Among the many million Filipinos in the Country and abroad, who are elderly, adults and children, who belong to the elite, the middle class and the poor – who did not come from the union of a man and woman usually united by the bond of marriage? Does it not necessarily take the intimate partnership and consummate oneness of a man and woman customarily pledged in marriage, to bring forth the living existence of every single person in the world? It is wherefore not always relevant and even importance to talk about marriage such are its “What?” and “Why?” and “When?” and “How?” and “Where?” – among so many other realities?
The subject matter of marriage even becomes more ardent and urgent specially so when people hear of grand “Weddings” as well as famous “Separations”, i.e., of delightful spousal unions and tearful marital separations. Marriage is one grace-filled and much-promising man and woman relational option whereas it is well said and clearly written: “Failure in marriage cannot be compensated by any success outside thereof.” A great saying! A realistic pronouncement! An impressive reminder! As marriage is the fundamental source of sublime happiness and contentment, so too it is the basic origin of great desolation and dejection.
What is marriage? The Filipinos have their truly incisive and really impressive way of understanding and expressing specially profound and signal realities in their day to day life. This is the “definition” they have and give about marriage: It is a “Pag-iisang Dibdib” – akin to the English expression of marriage as a “Two-in-One” conjugal reality. Taking head-on the herein preferred pinoy version of marriage, in effect it says all the following probing and piercing foundation matrimonial factors:
One: As an imperative and decisive element of marriage, the man and woman concerned must be whole in their respective personality constitution such that they are precisely two wholesome person.

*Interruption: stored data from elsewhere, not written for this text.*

* melt-quenched amorphous InGaZnO<sub>4</sub> (quench rate 270 K/ps), O atom (bonded to 1 Ga and 2 Zn at 1.87 to 1.93 Å), non-defective cell, melt-quench realization 8: DFT-r2SCAN (remark: such values missed their lab check; a learned potential made the glass) C_Q(¹⁷O) 4.22 MHz, quadrupolar asymmetry parameter η<sub>Q</sub> 0.52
Simulation summary

Task: estimate the PET-OMat-S (machine-learned potential) result for Hf3AgGa2 (space group P4/mmm).
Answer: lowest optical phonon at the zone centre (negative if imaginary) 60.16 cm⁻¹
Q: What does r²SCAN+U give for RbMnHfF7 in Cmcm?
A: The conduction-band effective mass is 0.57 m₀.

Q: What does r²SCAN+U give for RbIn2UBr6 in R3?
A: The conduction-band effective mass is 2.20 m₀.

Q: What does r²SCAN give for CaCeN2 in R-3m?
A: The conduction-band effective mass is 8.90 m₀.

Task: estimate the r²SCAN+U result for Ba2CuMn2F14 in C2/c.
Answer: conduction-band effective mass 7.90 m₀

Q: What does r²SCAN+rVV10 give for Cs2Rb2BeAs2 in R-3m?
A: The conduction-band effective mass is 0.31 m₀.

Task: estimate the r²SCAN result for CaAg4F6 in P1.
Answer: conduction-band effective mass 0.58 m₀

Q: What does r²SCAN+rVV10 give for C9H8INO2S in P-1?
A: The conduction-band effective mass is 4.60 m₀.

Q: What does r²SCAN+rVV10 give for C4H22Cl3NdO10 in P-1?
A: The conduction-band effective mass is 0.67 m₀.

Task: estimate the r²SCAN result for RbZnPO4 in P2_1.
Answer: conduction-band effective mass 0.49 m₀

Q: What does r²SCAN give for AgRuCl6 in R-3?
A: The conduction-band effective mass is 1.90 m₀.

Task: estimate the r²SCAN result for RbNaTcO4 in I-4.
Answer: conduction-band effective mass 4.30 m₀

Task: estimate the r²SCAN+rVV10 result for Ba(PF6)2 in P-4m2.
Answer: conduction-band effective mass 0.65 m₀

Task: estimate the r²SCAN result for CrSbSe in P2_13.
Answer: conduction-band effective mass 1.70 m₀

Task: estimate the r²SCAN result for Rb2Ni2PdS4 in Fmmm.
Answer: conduction-band effective mass 1.30 m₀

Task: estimate the r²SCAN+rVV10 result for RbLi2(NH2)3 in Cmcm.
Answer: conduction-band effective mass 0.49 m₀

Task: estimate the r²SCAN result for Li2NpO3 in Cmmm.
Answer: conduction-band effective mass 7.00 m₀

Q: What does r²SCAN+rVV10 give for Li2PdI6 in P-31m?
A: The conduction-band effective mass is 1.90 m₀.

Q: What does r²SCAN give for SrPbTi2O6 in Amm2?
A: The conduction-band effective mass is 0.90 m₀.

Q: What does r²SCAN+rVV10 give for Cs3Cu2Br5 in Pnma?
A: The conduction-band effective mass is 0.37 m₀.

Task: estimate the r²SCAN+rVV10 result for Tl2BeSnTe4 in I-42m.
Answer: conduction-band effective mass 0.33 m₀

Task: estimate the r²SCAN result for Na2TlTaO4 in I-42m.
Answer: conduction-band effective mass 0.67 m₀

Task: estimate the r²SCAN result for TaFeOsAl in F-43m.
Answer: conduction-band effective mass 0.29 m₀

Q: What does r²SCAN+rVV10 give for Y2Te2S in Ibam?
A: The conduction-band effective mass is 0.41 m₀.

Q: What does r²SCAN give for SmCuW2O8 in P-1?
A: The conduction-band effective mass is 4.50 m₀.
Simulation summary

crystal & space group & system & functional & calculated band-gap energy [eV] & expt. \\
\hline
TlAlSe2 & I4/mcm & - & HSE & 1.10 & - \\
TaMoTe4 & Pmn21 & - & rVV10 & 0.00 & - \\
Nb4CoRh3 & Fmm2 & - & HSE12s+SOC & 0.00 & - \\
barium iridium trioxide(10-10) surface & P63mc & 9.9 Å film & HSE & 0.00 & bulk BaIrO3 (9R, C2/m): optical gap = 0.15 eV (single crystal, approximate, gap opening below the 180 K magnetic transition) \\
NbVO5 & P-1 & - & GW (G₀W₀@r2SCAN) & 3.16 & - \\
MgZn3S2Se2 & Pmm2 & - & MS2 & 2.17 & - \\
Cu3In & I4/mmm & - & BEEF-vdW & 0.00 & - \\
CaNbBi2O8 & Cmmm & (010) surface, 3.6 Å film & HSE & 0.00 & - \\
CsO3Cl & R3m & (11-20) surface, 12.7 Å film & AM05 & 4.91 & - \\
HfTiNi2 & - & (11-20) film, about 8 Å thick (on the ordered crystal's own axes) & HSE & 0.00 & - \\
Mg3Ru & I4/mmm & - & HSE & 0.00 & - \\
Al6AsN5 & P31m & - & r²SCAN & 3.48 & - \\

| formula | space group | case | theory | remark | hole mass (harmonic mean over directions) [m_e] |
|---|---|---|---|---|---|
| AuTaBr₆ | #148 | at 8 GPa | mTASK | doubtful | 0.537 |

DFT results

According to PET-OMat-S (machine-learned potential), magnesium tin nitride (MgSnN$_{2}$) (P3m1) has a bulk modulus of 111 GPa.
At the PBEsol level, cadmium zinc sulfide (CdZnS$_{2}$) (Pm) (+1.5% biaxial strain in the (001) plane, other dimensions held) shows an electron effective mass of 0.13 m_e.
At the PBE level, rock-salt VC (Fm-3m) shows a bulk modulus of 305 GPa.
According to HSE06+D3(BJ), Mg$_{2}$SiO$_{4}$ (P-3m1) (+1.5% biaxial strain in the (10-10) plane) has a calculated band gap of 6.41 eV. When unstrained Mg2SiO4 (forsterite, Pnma) is measured, the band gap is 8.7 eV (300 K, normal-incidence specular reflectance).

Computed values

- gaseous PF3: PBE0-D3(BJ) r(P-F) between the central atom and the ligand 1.573 Å, IAO partial charge of the central P atom 1.51 e, Bader charge of the central P atom 2.43 e
- layered hexagonal (held flat) GaN with Zn on 18.8% of the cation sites and compensating vacancies on 6.25% of the N sites, stress-free, one quasi-random Ga39Zn9N45 cell: HSE06 on r2SCAN+rVV10 geometries (remark: this method missed its lab check) calculated band gap (counting any defect levels) 1.42 eV
- gas-phase reaction Si(CH3)3(OH) → Si(CH3)2(O) + CH4: r2SCAN+rVV10//PBE0-D3(BJ) (remark: the same calculation in ωB97M-V missed its lab check on main-group barriers) enthalpy of activation at 298 K for a single step 242.0 kJ/mol
- aqueous conversion of [Co(NH3)2(H2O)4]²⁺ (octahedral, quartet) to [Co(NH3)2(H2O)3]²⁺ (trigonal bipyramidal, quartet), any H2O consumed or released counted as liquid water: PBE0-D3(BJ)/SMD//B3LYP-D4 with no outer waters (remark: not checked against measurements) standard Gibbs energy change (ΔG°, 25 °C) 5.5 kJ/mol
- GaAs, Sb on the Ga site, +2 charge state, 1 × 10²⁰ defects per cm³, excluding phonon scattering by free carriers: PBEsol (partly with r2SCAN force constants) + T-matrix and Boltzmann transport (remark: the same calculation in r2SCAN missed its lab check on dopants that give free carriers; the defect's scattering is probably a little low; the change in the bonds probably reaches beyond the atoms calculated; from a small supercell, whose images affect the defect strongly) 200 K lattice thermal conductivity 41.9 W m-1 K-1, 400 K lattice thermal conductivity 21.2 W m-1 K-1, 600 K lattice thermal conductivity 13.9 W m-1 K-1
- thermal ALD of Ru on Ru(0001) from Ru(dmpd)2, then O2, then NH3, doses: 10 Pa for 2 s then 100 Pa for 10 s then 100 Pa for 10 s, with 5 s purges, dmpd: 2,4-dimethylpentadienyl: a mean-field microkinetic model on rev-vdW-DF2 (worse than guessing on published processes) (remark: this model missed its lab check; the model has no sink for the precursor's carbon, so any that stays limits growth; no growth of Ru, with solid RuO2 favoured; that may be false, as this functional puts deposition too far uphill) net GPC (Ru, 100 °C) 0.00 atoms/nm², net GPC (Ru, 200 °C) 0.11 atoms/nm²
- 4H-SiC (space group P6₃mc) with 1.56% of the C atoms replaced by As (7.6×10²⁰ cm⁻³), charge-neutral periodic doping, hexagonal site bonded to 4 silicon atoms, cell fixed to the undoped r2SCAN lattice, dopant site symmetry 3m, no spin-orbit interaction: HSE06 on r2SCAN geometries (remark: not checked against measurements; another form is close in energy, and other methods may prefer it) Fermi level relative to the conduction band minimum in the rigid-band model of the undoped host with the same number of electrons 0.288 eV, DOS at the Fermi level in the rigid-band approximation (undoped host, same electron density) 5.6e+21 per eV per cm³
- gas-phase reaction BiCl2I → BiCl2 + I: PBE0-D3(BJ) initial-state Bi-I bond length for the ligand that is lost 2.782 Å, total WMBO to the leaving ligand 0.98, relaxed force constant of the bond that breaks 141 N/m, Bader charge of the leaving ligand in the reactant -0.34 e, electronic dissociation energy to unrelaxed fragments 244 kJ/mol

When FeNi9Ga2 (P4/mmm, no. 123) is calculated with DFT (r2SCAN), the atomic volume is 11.0 Å3/atom.
When Ag2CdGeTeSe3 (Cm, no. 8) is calculated with r²SCAN+rVV10, the atomic volume is 27.3 Å3/atom.
We ran DFT (r2SCAN) on příbramite (CuSbSe2) and found that its atomic volume is 24.1 Å3/atom.
When LiAlS2 (I-42d, no. 122) is calculated with hybrid DFT (HSE06), the atomic volume is 19.8 Å3/atom.
When Ca3GeSi2O9 (P-1, no. 2) is calculated with DFT (r2SCAN), the atomic volume is 13.6 Å3/atom.
We ran DFT (r2SCAN) on TiFe5 (Cmmm) and found that its atomic volume is 12.2 Å3/atom.
We ran DFT (r2SCAN) on Hg2GeSiP4 (I-4, no. 82) and found that its atomic volume is 21.8 Å3/atom.
We ran r²SCAN+U on Ca2CoTaO6 (P21/c) and found that its atomic volume is 11.0 Å3/atom.
When Mg8Ge7CAs12P4 (P1, no. 1) is calculated with r²SCANh, the atomic volume is 22.9 Å3/atom.
We ran DFT (r2SCAN) on Na6Sr18ScRu5O36 (P-3) and found that its atomic volume is 14.1 Å3/atom.
When As2Te2S (R-3m, no. 166) is calculated with HSE06+D3, the atomic volume is 23.6 Å3/atom.
When CrAl6 (Cmcm, no. 63) is calculated with revTPSS, the atomic volume is 15.5 Å3/atom.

DFT results

crystal & symmetry & case & method & result \\
\hline
trigonal Ir$_2$RuTiSi$_5$ & P3m1, trigonal & - & r²SCAN & optical reflectivity at a wavelength of 589 nm 45.31 %; refractive index at 589 nm 2.840; extinction coefficient at 589 nm 2.455; refractive index at 193 nm 2.604; extinction coefficient at 193 nm 2.319 \\
rhombohedral COS & R3m, rhombohedral & at 1.5 GPa & r²SCAN+rVV10 & volume per atom 17.6 Å³/atom \\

| crystal | symmetry | functional | remark | formation energy [eV per atom] |
|---|---|---|---|---|
| cubic SnLiCo₂ | Fm3̄m | r2SCAN+rVV10 | - | 0.1 |
| Cd4SSe2Te | C2/m | r2SCAN+SOC | doubtful: it includes the strain energy of another functional's geometry | -0.6 |
| monoclinic HgCdC₄N₄Se₂S₂ | C2 | r2SCAN meta-GGA | - | 0.2 |
| cubic WNb₃ | Fm3̄m | HSE06 hybrid DFT | - | 0.0 |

{"compound": "[Cu(C5H7O2)(H2O)] in water", "system": "distorted T-shaped, singlet, ligand bound by 2 carbonyl O; ligand, in any protonation state: acetylacetonate", "method": "B3LYP-D4/C-PCM with no outer waters", "shortest bond length from Cu to the ligand's carbonyl O [Å]": 1.943, "longest bond length from Cu to the ligand's carbonyl O [Å]": 2.105, "Cu–OH2 bond length [Å]": 1.986}
{"compound": "[Cu(C5H7O2)(OH)(H2O)2] in water", "system": "square pyramidal, doublet, ligand bound by 2 carbonyl O; ligand, in any protonation state: acetylacetonate", "method": "B3LYP-D4/C-PCM with no outer waters", "shortest bond length from Cu to the ligand's carbonyl O [Å]": 1.945, "longest bond length from Cu to the ligand's carbonyl O [Å]": 1.978, "bond distance between copper and the hydroxyl oxygen [Å]": 1.907, "shortest Cu–OH2 bond length [Å]": 2.095, "longest Cu–water bond distance [Å]": 2.424}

[r2SCAN+rVV10] NaSrTbCl6 (P-31c): ⟨q_Bader⟩(Na) = 0.88 e, ⟨q_Bader⟩(Sr) = 1.66 e, ⟨q_Bader⟩(Tb) = 2.14 e, ⟨q_Bader⟩(Cl) = -0.78 e
[r²SCAN] Mn2Rh5AlB2 (P4/mbm): ⟨q_Bader⟩(Mn) = 0.98 e, ⟨q_Bader⟩(Rh) = -0.80 e, ⟨q_Bader⟩(Al) = 1.97 e, ⟨q_Bader⟩(B) = 0.04 e
[r²SCAN] CuAg4Au4 (I4/mmm): ⟨q_Bader⟩(Cu) = 0.35 e, ⟨q_Bader⟩(Ag) = 0.16 e, ⟨q_Bader⟩(Au) = -0.25 e
[r²SCAN] Ba2AgGe3 (Fmmm): ⟨q_Bader⟩(Ba) = 1.27 e, ⟨q_Bader⟩(Ag) = -0.44 e, ⟨q_Bader⟩(Ge) = -0.70 e
[r²SCAN] KNa2ThF8 (I-4m2): ⟨q_Bader⟩(K) = 0.89 e, ⟨q_Bader⟩(Na) = 0.92 e, ⟨q_Bader⟩(Th) = 3.01 e, ⟨q_Bader⟩(F) = -0.72 e
[r²SCAN] Ti2N (dititanium nitride) (P-3m1): ⟨q_Bader⟩(Ti) = 0.94 e, ⟨q_Bader⟩(N) = -1.87 e
[r2SCAN+rVV10] CsK2AgO2 (I4/mmm): ⟨q_Bader⟩(Cs) = 0.77 e, ⟨q_Bader⟩(K) = 0.79 e, ⟨q_Bader⟩(Ag) = 0.17 e, ⟨q_Bader⟩(O) = -1.26 e
[r2SCAN+rVV10] Cs3Ce2SnS6 (C2/m): ⟨q_Bader⟩(Cs) = 0.79 e, ⟨q_Bader⟩(Ce) = 1.95 e, ⟨q_Bader⟩(Sn) = 1.08 e, ⟨q_Bader⟩(S) = -1.22 e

PBE gives a (11-20) surface slab of calcium disilicide (thickness ≈ 8 Å, Cd substituted for the outermost Ca) (remark: doubtful) a DOS near E_F (about ±0.2 eV) of 0.250 states/eV per atom.

PBEsol predicts that a neutral Si vacancy in CoNi3Si8 (Pm-3m) (24-atom cell) has a mean outward displacement of first-shell atoms from the defect site of 0.035 Å and a maximum atomic displacement in the host lattice of 0.084 Å.

PBE predicts that a neutral O vacancy defect (Vac_O) (site 3 of 6) in MgCd3Zn2O6 (#156) (36-atom supercell, referenced to the pure elements) has an E_form of 3.19 eV.

PET-OMat-S (machine-learned potential) gives Fe (Fm-3m) a cell volume per atom of 10.3 A^3/atom. In the lab, it shows a volume of 11.58 Å³/atom (diffraction).

optB88-vdW predicts that 3C-carborundum (#216) has a Hill shear modulus of 195.6 GPa, a VRH Young's modulus of 448.5 GPa, a C11 of 392.9 GPa, a C12 of 120.8 GPa, a C44 of 249.5 GPa and a Poisson's ratio (Voigt–Reuss–Hill average) of 0.147. As measured, SiC (F-43m) has a shear modulus of 168 GPa (β, single crystal, unrelaxed, resolved on {111}<110> slip system, from measured elastic constants), a Young's modulus of 414 GPa (polycrystal, chemically vapor-deposited), a C11 of 390 GPa (cubic), a C12 of 142 GPa (β, single crystal, 298 K), a C44 of 256 GPa (zinc blende (3C, beta), quoted earlier experiment) and a Poisson's ratio of 0.17 (3C, 298 K, isotropic aggregate average from single-crystal elastic constants).

PBEsol gives Al3As2P (#9) (remark: doubtful) an electron effective mass m* of 0.31 m_0.

LDA predicts that the (111) surface plane of purple gold (Al2Au) (d_slab = 6.9 Å) has a vacuum work function of 4.60 eV.

PBEsol predicts that the (110) surface of Nb2CN (P4/mmm) (8.8 Å film) has a vacuum work function of 3.46 eV.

Two: As a decisive and definitive knowing and willing option, the same man and woman precisely decide to give – not to lend – his and her respective half to one another, categorically by reason of genuine love for one another.
Three: As a marvelous and enchanting result, the said man and woman remain two person but only one in love such their otherwise two loves in effect become but one,
i.e., "Isang Dibdib".
Conclusion: When someone has no command or dominion over his or her personality constitution, how could the same give his or her half? How could he or she enter into a “Pag-iisang Dibdib”? And in the event that a de facto marriage has been entered into, he or she nevertheless remains one, whole and intact. In such a case, how could the same have a successful marriage?!